- [What you will do]:
Check the following statements against the text on the move to Code Enforcement. For each, reply yes if it agrees with the text or no if it does not, and quote the words that decide the matter.
1. The narrator had been seeking the transfer for years.
2. The new position is free of stress.
3. A person may move into a house in the City without the house receiving approval.

- [Document text]:
In time, after what I can only consider Administrative Evolution, I was permitted to transfer to a different division of Public Works, that of Code Enforcement. I had been battling for this transfer for years, but were I in the place of those whose choice it had been, I would have denied me just the same. Legality aside, promoting an aggressive shop steward is counter-productive from a certain perspective. It could be considered a reward for dissidence, and such a thing should never be rewarded.

After many of the generals who had stood against me were lost to retirement and after many walks for tax increases, I appealed to the new administration to ‘treat me fairly,’ and they did. I was promoted to the new position where I currently reside. But this position is not without its own stresses.

I once fought against ‘Big Brother.’ Now it seems I have become him. I patrol for code violations and issue warnings that, if left unheeded, turn into court summons. These summons often spur a sudden interest in correcting the previous warnings, but little can be done at that point. The blow has been dealt. No one may move into a house in the City without seeing the house into compliance and receiving approval from myself or one of my new peers.

Forcing the hands of residents, making them do what they otherwise would not— these are new sources for stress that I am learning to deal with. Submitting warrants to take away illegally stored property; cars, trash, and materials— the invasiveness, though fully legal, puts me in conflict with my decades long desire to unremittingly serve the residents of this city.

Knowing that each person who receives notice from me believes that they are the only person who has ever been called out on said violation, that they believe that every house in the City is in higher violation than theirs, or the notion that I have some evil desire to single them out for whatever reason— this causes stress equal to but different than that caused by my union responsibilities.

Watching someone charge toward the window of my car intent of challenging me in some way— not knowing if they are going to be kind or cruel, if they are sane or mad, exfiltration of photographs of people’s property as evidence in the preparation of court cases, having trials demanded by those who see such as a chance to man the bully pulpit for their cause, fielding a complaint that a green sticker on a door somehow makes a house with an eleven inch tall lawn look less attractive; these are some of the new stresses I must face now.

But what is different is this: Each blow to my psyche that I take, every elevation of stress that I endure, I can be confident of one thing. There is relief. For every elevation of anxiety the level is constantly depleting. Every event is not a part of the greater whole, of some never ending, interrelated, unwinnable battle against some unstoppable force that can crush my career with its thumb.

The difference is: there is relief and for that I am thankful.

- [Records supplied]:
compound & space group & system & lab value & functional & remark & result \\
\hline
stannite Cu2HgSnSe4 & I-42m & Mn substituting for Cu, 12.5% Mn & - & DFT (r2SCAN) & doubtful: the moment doesn't fit the electron count, so bands are partly filled on this k-mesh & net spin moment of the cell 4.488 μB; largest spin moment on one atom 4.244 μB \\
coesite (SiO2) & C2/c & neutral Li interstitial, 24-atom cell, O-rich & - & DFT-PBE & - & formation energy 2.34 eV \\
Al$_{2}$GeSiO$_{7}$ & Cm, #8 & F-for-O substitution (F$_{\mathrm{O}}$) (site 5 of 5), 7.14% F & - & DFT (r2SCAN) & doubtful: differences from other cells or methods may come from unequal k-meshes, smearings or other settings & largest spin moment on one atom 0.176 μB \\
ordered W$_{0.5}$Mo$_{0.5}$Te$_{2}$ & Cm, #8 & - & - & GLLB-SC & - & hole mass (harmonic mean over directions) 1.501 m_e \\
Sn3GeSi2N8 & Pm & - & - & HSE06@PBE & - & calculated widest gap near the Fermi level 2.495 eV; calculated gap between filled and empty levels 2.495 eV \\
IrCoSi$_{2}$(001) surface & P2$_{1}$, #4 & 9.2 Å film & - & DFT-PBE & - & work function 4.66 eV \\
Mg4SiGe & P4/mmm & (101) surface, 10.9 Å film & - & DFT (LDA) & - & ionization potential 3.48 eV \\
InSn$_{2}$(100) surface & P2$_{1}$, #4 & 8.9 Å film & - & DFT-PBE & - & density of states within about 0.2 eV of the Fermi level 0.410 states/eV per atom \\
ordered Mg$_{0.5}$Zn$_{0.5}$Cl$_{2}$ & C2/m, #12 & under +1.6% of biaxial strain in the (100) plane ({0001} on the underlying hexagonal axes) & - & PBE+D3(BJ) & - & lattice constant a 11.80 Å; lattice constant b 3.647 Å; lattice constant c 6.310 Å \\
MgTa$_{2}$O$_{6}$(010) surface & Pmn2$_{1}$, #31 & 11.0 Å film & - & DFT-PBEsol & - & ionization potential 7.26 eV \\
TaNbC2 & R-3m & Mo substituting for Nb, 1 in 7 & - & DFT (r2SCAN) & - & density of states within about 0.4 eV of the Fermi level 0.305 states/eV per atom \\
LaCu2Si2 & I4/mmm & (100) surface, 4.1 Å film & - & DFT-PBEsol & - & work function 3.80 eV \\
GaS & P6$_{3}$mc, #186 & 2D form, 2 layers & - & DFT (LDA) & - & cleavage energy 0.14 J/m² \\
Al$_{5}$GaN$_{6}$ & P31m, #157 & C-for-N substitution (C$_{\mathrm{N}}$) (site 2 of 3), 16.7% C & - & DFT-PBE & - & net spin moment of the cell 1 μB; largest spin moment on one atom 0.267 μB \\
SnGe$_{2}$O$_{6}$ & C2, #5 & - & - & MACE-MPA-0 (machine-learned potential) & - & volume 15.7 Å³ per atom \\
rutile GeO$_{2}$(100) surface & - & 13.3 Å film & - & PBE+D3(BJ) & - & electron affinity 6.29 eV \\
SrCaPBr & - & (110) film, about 9 Å thick (on the ordered crystal's own axes), with Zn for the outermost Ca & - & DFT-PBEsol & - & mean distance to the nearest neighbour 2.925 Å; height between the outermost atoms 6.353 Å; distance from a replaced site to the nearest atom of the rest of the film 2.928 Å \\
chalcostibite CuSbS$_{2}$(100) surface & - & 15.0 Å film & CuSbS2 (Pnma): ionisation energy = 4.98 eV (thermally treated, after in vacuo surface cleaning, residual Na and oxide, XPS) & r²SCAN+rVV10 & - & ionization potential 5.13 eV \\
BaCuO2 & Cmcm & - & - & DFT (r2SCAN) & - & volume 16.5 Å³ per atom \\
MgSn$_{2}$ZnO$_{4}$ & Cmmm, #65 & - & - & DFT-PBEsol & - & density of states within about 0.4 eV of the Fermi level 0.159 states/eV per atom \\
In & - & slab cut parallel to the (001) plane, about 11 Å thick & - & DFT-PBEsol & - & density of states within about 0.2 eV of the Fermi level 0.548 states/eV per atom \\
Ga3AlAs4 & P1 & neutral As-on-Ga antisite (site 2 of 3), under +1% of biaxial strain in the (001) plane ({311} on the underlying cubic axes), 32-atom cell & - & DFT-PBEsol & - & mean outward shift of the defect site's first shell of neighbours 0.132 Å; largest shift of a host atom 0.180 Å \\
Nb$_{2}$Se$_{3}$(010) surface & P2$_{1}$/m, #11 & 3.4 Å film & - & DFT-PBEsol & doubtful: it includes the strain energy of another functional's geometry & surface energy 0.83 J/m² \\
InTaS$_{2}$Se$_{2}$ & Pm, #6 & - & - & PET-OMAD-S+D3(BJ) (machine-learned potential) & - & volume 21.2 Å³ per atom \\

- [Answer to this problem]:
1. Yes: "I had been battling for this transfer for years"
2. No: "But this position is not without its own stresses."
3. No: "No one may move into a house in the City without seeing the house into compliance and receiving approval from myself or one of my new peers."